Given two of the four values for resistance (R), voltage (V), current (I), and power (P), this solver calculates the remaining two values. When dealing with AC, use the RMS voltage or RMS current.

For reference, the equation shown in the following figure can be used to determine how the values are calculated. To use it, select the quantity you want to find from the inner circle to find the three equations located within its quadrant that yield the selected quantity.

It is worth noting that Ohm’s Law is useful for finding values in more than just resistors. For instance, suppose you have a three terminal voltage regulator as shown in the following figure.

Knowing that the adjustment pin (the one attached to ground) has very little current flowing out of it and can therefore be ignored, you can determine the amount of power dissipated by the regulator. The voltage across the regulator (the difference between the unregulated and regulated voltage) and the current flowing through it (the current used by the load) can be used to determine the power dissipated by the regulator. This information is useful in determining if a heat sink is needed and if so, how large it should be.

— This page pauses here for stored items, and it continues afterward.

compound; symmetry; system; method; remark; result
trigonal In2Al4N5Sb; P3m1; -; DFT-HSE06; -; density of states within about 0.4 eV of the Fermi level 0.066 states/eV per atom
orthorhombic Ti2Ta2CoAl7; Imm2; -; DFT-PBEsol; -; "density of states within about 0.4 eV of the Fermi level 0.592 states/eV per atom; spin polarisation near the Fermi level -2.09 %; largest spin moment on one atom 0.464 μB"
orthorhombic La3Mg5ScGa6; F222; on the lattice of La3Y5ScGa6; DFT-r2SCAN; -; density of states within about 0.4 eV of the Fermi level 0.540 states/eV per atom
tetragonal ScAg2O4; I41/a; -; DFT-r2SCAN; doubtful: a missing or small moment may come from starting with too little spin, or none; density of states within about 0.4 eV of the Fermi level 0.505 states/eV per atom
Hf4TiSe8Te2; P3m1; -; vdW-DF-cx; -; density of states within about 0.4 eV of the Fermi level 0.283 states/eV per atom
Co9Se8; Fm-3m; -; DFT-r2SCAN; -; density of states within about 0.4 eV of the Fermi level 0.514 states/eV per atom
tetragonal TaRu2Al2Ge; I4/mmm; -; DFT-r2SCAN; -; density of states within about 0.4 eV of the Fermi level 0.394 states/eV per atom
HfZrTiWS8; P2/m; -; rev-vdW-DF2; -; density of states within about 0.4 eV of the Fermi level 0.381 states/eV per atom
orthorhombic Cu6BiSbSe8; Amm2; +3.6% biaxial strain in the (001) plane; r2SCAN-L; doubtful: the average over energy may be far from the value at the Fermi level itself, and can even change the other way; density of states within about 0.4 eV of the Fermi level 0.601 states/eV per atom
NbPdSi; Pnma; -1.2% biaxial strain in the (010) plane; DFT-HSE06; doubtful: the average over energy may be far from the value at the Fermi level itself, and can even change the other way; density of states within about 0.4 eV of the Fermi level 0.416 states/eV per atom
cubic Ta3TiMn8Ga4; Pm-3m; -; DFT-PBEsol; -; "density of states within about 0.4 eV of the Fermi level 0.742 states/eV per atom; spin polarisation near the Fermi level -76.54 %; largest spin moment on one atom 1.262 μB"
tetragonal Ni2CoCuIn8; P422; on the lattice of Ni2AgCuIn8; vdW-DF2; -; density of states within about 0.4 eV of the Fermi level 0.780 states/eV per atom
orthorhombic Nb2Sn3Ge; Fdd2; -; r2SCAN+D3(BJ); -; density of states within about 0.4 eV of the Fermi level 0.488 states/eV per atom
orthorhombic Sc4SbS2; Cmcm; -; vdW-DF-cx; -; density of states within about 0.4 eV of the Fermi level 0.606 states/eV per atom
tetragonal RuAuCd2In2; P4/mmm; -; HSE12s; doubtful; density of states within about 0.4 eV of the Fermi level 0.420 states/eV per atom
orthorhombic La2Cu2O5; Pbam; -0.8% biaxial strain in the (100) plane; DFT-PBEsol; -; "density of states within about 0.4 eV of the Fermi level 0.248 states/eV per atom; energy relative to the unstrained cell 0.990 meV/atom; mean in-plane stress, positive in tension -1.565 GPa"
ScMn6Al2Ge4; P-6m2; no spin; DFT (LDA); -; density of states within about 0.4 eV of the Fermi level 1.235 states/eV per atom
tetragonal CuAuLi8; I41/a; +1% biaxial strain in the (001) plane, other dimensions held; r2SCAN+SOC; -; density of states within about 0.4 eV of the Fermi level 0.342 states/eV per atom
orthorhombic Fe5Mn6Ge; Immm; -; DFT-PBEsol; doubtful; "density of states within about 0.4 eV of the Fermi level 1.115 states/eV per atom; spin polarisation near the Fermi level -1.66 %; largest spin moment on one atom 1.913 μB"
orthorhombic Sc7Ge2Te2; Imm2; -; DFT-PBEsol; -; density of states within about 0.4 eV of the Fermi level 1.023 states/eV per atom
monoclinic HfZr2Ni4As4; Pm; on the lattice of HfZr2Pd4As4; DFT-PBEsol; -; density of states within about 0.4 eV of the Fermi level 0.459 states/eV per atom
Fe5BPb2; I4/mcm; -; DFT (LDA); -; "density of states within about 0.4 eV of the Fermi level 1.084 states/eV per atom; spin polarisation near the Fermi level -56.16 %; largest spin moment on one atom 2.352 μB"
orthorhombic Nb2WIrO8; Imm2; -; r2SCAN+SOC; -; density of states within about 0.4 eV of the Fermi level 0.385 states/eV per atom
monoclinic IrRhPt4Al8; P2/m; -; DFT-PBEsol; -; "density of states within about 0.4 eV of the Fermi level 0.162 states/eV per atom; shear modulus (Hill average) 92.74 GPa; Young's modulus (Hill average) 237.1 GPa; Poisson's ratio (Hill average) 0.278; longitudinal speed of sound in a polycrystal 5.444 km/s; transverse speed of sound in a polycrystal 3.018 km/s"
Co6PtGe4; P3m1; +1.5% biaxial strain in the (0001) plane; DFT-r2SCAN; -; "density of states within about 0.4 eV of the Fermi level 0.700 states/eV per atom; spin polarisation near the Fermi level -41.08 %; largest spin moment on one atom 1.941 μB"
trigonal Ca3FeNb2O9; P-3m1; -; DFT-PBEsol; -; "density of states within about 0.4 eV of the Fermi level 0.160 states/eV per atom; spin polarisation near the Fermi level -86.24 %; largest spin moment on one atom 3.567 μB"
cubic MnRuZnGa; F-43m; spins up-up-down-down; DFT-r2SCAN; -; "density of states within about 0.4 eV of the Fermi level 0.628 states/eV per atom; largest spin moment on one atom 3.416 μB; energy relative to the parallel start 273.6 meV per Mn atom"
trigonal SrCuTeO6; P312; -; rSCAN; -; "density of states within about 0.4 eV of the Fermi level 0.294 states/eV per atom; spin polarisation near the Fermi level 88.05 %; largest spin moment on one atom 0.490 μB"
orthorhombic Ti3VO8; C222; -; DFT (LDA); -; "density of states within about 0.4 eV of the Fermi level 0.335 states/eV per atom; spin polarisation near the Fermi level 76.56 %; largest spin moment on one atom 0.821 μB"
Al3B3Sb4As2; P3m1; -; DFT-r2SCAN; -; density of states within about 0.4 eV of the Fermi level 0.067 states/eV per atom
monoclinic Ru5Rh; C2/m; +1.2% biaxial strain in the (001) plane; DFT-PBEsol; -; "density of states within about 0.4 eV of the Fermi level 0.898 states/eV per atom; energy relative to the unstrained cell 7.577 meV/atom; mean in-plane stress, positive in tension 7.298 GPa"
monoclinic PtNiSi2; Pm; -1.6% biaxial strain in the (001) plane; LAK; -; density of states within about 0.4 eV of the Fermi level 0.285 states/eV per atom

A nanosheet of Br2Fe (+1% biaxial strain in its plane) was studied in DFT (LDA), where its magnetization M equals 1.3 μB per atom.
Within DFT-PBE, rhombohedral Co3RuSi4 in R3, rhombohedral (-1% biaxial strain in the (0001) plane) is found to have a volume per atom of 11 Å³ per atom.
Within DFT-PBEsol, Al2GeSiO7 in Cm (-2.25% biaxial strain in the (001) plane) is found to have a volume per atom of 10 Å³ per atom.
Within DFT (LDA), trigonal MoPtSe2Te2 in P3m1, trigonal (remark: doubtful: it includes the strain energy of another functional's geometry) is found to have a formation energy of -0.2 eV per atom.
Within DFT-PBEsol, tetragonal ordered Hf0.5Zr0.25Ti0.25O2 in P-42m, tetragonal (+1.5% uniaxial strain along [100], other dimensions held) (remark: doubtful) is found to have an average electron effective mass of 2.12 m_0.
rock-salt AgBr in Fm-3m (at 2 GPa) was studied in DFT-r2SCAN, where its volume per atom equals 23 Å³ per atom. In the lab, AgBr (Fm-3m) at ambient pressure shows a volume of 24.04 Å³/atom (diffraction).
Within r2SCAN+rVV10, Sc2Ge2Te5 in P-3m1 (-1% biaxial strain in the (11-20) plane) (remark: doubtful) is found to have an average electron effective mass of 0.45 m_0.
rhombohedral CCrNTi in R3m, rhombohedral (+2% biaxial strain in the (0001) plane, other dimensions held) was studied in WC (remark: not the ground state), where its magnetization M equals 0.5 μB per atom.
Within PBE+D3(BJ), monoclinic CrS4V in P2/m, monoclinic (+2% biaxial strain in the (001) plane) is found to have a computed VBM–CBM gap of 0.0 eV.
rhombohedral Cl8Na2Ti3 in R-3m, rhombohedral was studied in DFT-PBE, where its unit cell dimension a equals 7.287 Å, its cell length c equals 20.20 Å, its crystallographic density Dx equals 2.537 g/cm³ and its average distance from each atom to its closest neighbor equals 2.581 Å. Measurements on it find a = 7.433, c = 19.721 Å (diffraction).
orthorhombic F2GeO4V2 in Pnma, orthorhombic (+1% biaxial strain in the (100) plane) was studied in DFT-HSE06, where its magnetization M equals 0.4 μB per atom.
orthorhombic AuCoNbY in Amm2, orthorhombic was studied in DFT-PBEsol, where its volume per atom equals 18 Å³ per atom.
tetragonal As4GaIn4N in I-4m2, tetragonal was studied in DFT-PBE, where its formation energy equals -0.1 eV per atom.
Within DFT-PBEsol, tetragonal AsSb in P4/mmm, tetragonal is found to have a crystallographic density Dx of 6.706 g/cm³, an average distance from each atom to its closest neighbor of 2.838 Å, a unit cell dimension a of 2.929 Å, a cell length c of 5.677 Å and an average As-site bond length (6 nearest neighbors) of 2.899 Å. Experimentally, AsSb (allemontite, R-3m) has a density of 6 g/cm³.
Within MACE-MPA-0 (machine-learned potential), triclinic ordered In0.25Ga0.5Al0.25Sb in P1, triclinic (P1 order with 67% unlike pairs) is found to have a volume per atom of 31 Å³ per atom.
Cu3TeS3Cl in R3m was studied in DFT-PBEsol (remark: doubtful), where its computed VBM–CBM gap equals 0.7 eV.
Within WC, a nanosheet of Sb2SeTe2 (remark: doubtful) is found to have a VBM depth below vacuum of 5.6 eV.
Within PET-OMat-S (machine-learned potential), monoclinic CdHgTe3Zn in Cc, monoclinic is found to have a volume per atom of 34 Å³ per atom.
Within DFT-PBEsol, orthorhombic AgAuHg2 in Pmm2, orthorhombic (-0.75% biaxial strain in the (001) plane) is found to have a unit cell dimension a of 3.034 Å, a cell parameter along the b axis of 4.706 Å, a cell length c of 5.243 Å, a crystallographic density Dx of 15.66 g/cm³, an average distance from each atom to its closest neighbor of 2.920 Å and a min. Ag–1NN distance of 2.918 Å.
Within PBE0, Pb2SnTiO6 in R3m is found to have a computed minimum direct energy gap of 4.828 eV.
Within DFT-PBEsol, LuGaN2 in R-3m is found to have a volume per atom of 11 Å³ per atom.
trigonal CGe6Sn in P3m1, trigonal (+2% uniaxial strain along [0001]) was studied in PET-MAD-S 1.6 (machine-learned potential), where its volume per atom equals 21 Å³ per atom.
HfTiV2O8 in Cmm2 was studied in revPBE (remark: doubtful: it includes the strain energy of another functional's geometry), where its formation energy equals -2.5 eV per atom.
Within rev-vdW-DF2, monoclinic BrClNi in Cc, monoclinic is found to have a volume per atom of 23 Å³ per atom.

In general, Ohm’s law can be used in any DC circuit with little hesitation. This even applies to devices such as motors. In the case of a motor, part of the power comes out as heat due to motor efficiency and part as mechanical power.

In AC circuits some caution is in order. When dealing with reactive components (inductor and capacitors), or other devices that cause a phase shift between the voltage and current, Ohm’s Law cannot be applied directly. The phase shift between the voltage and the current must be accounted for and treating it like a DC circuit will most probably lead to wildly inaccurate results.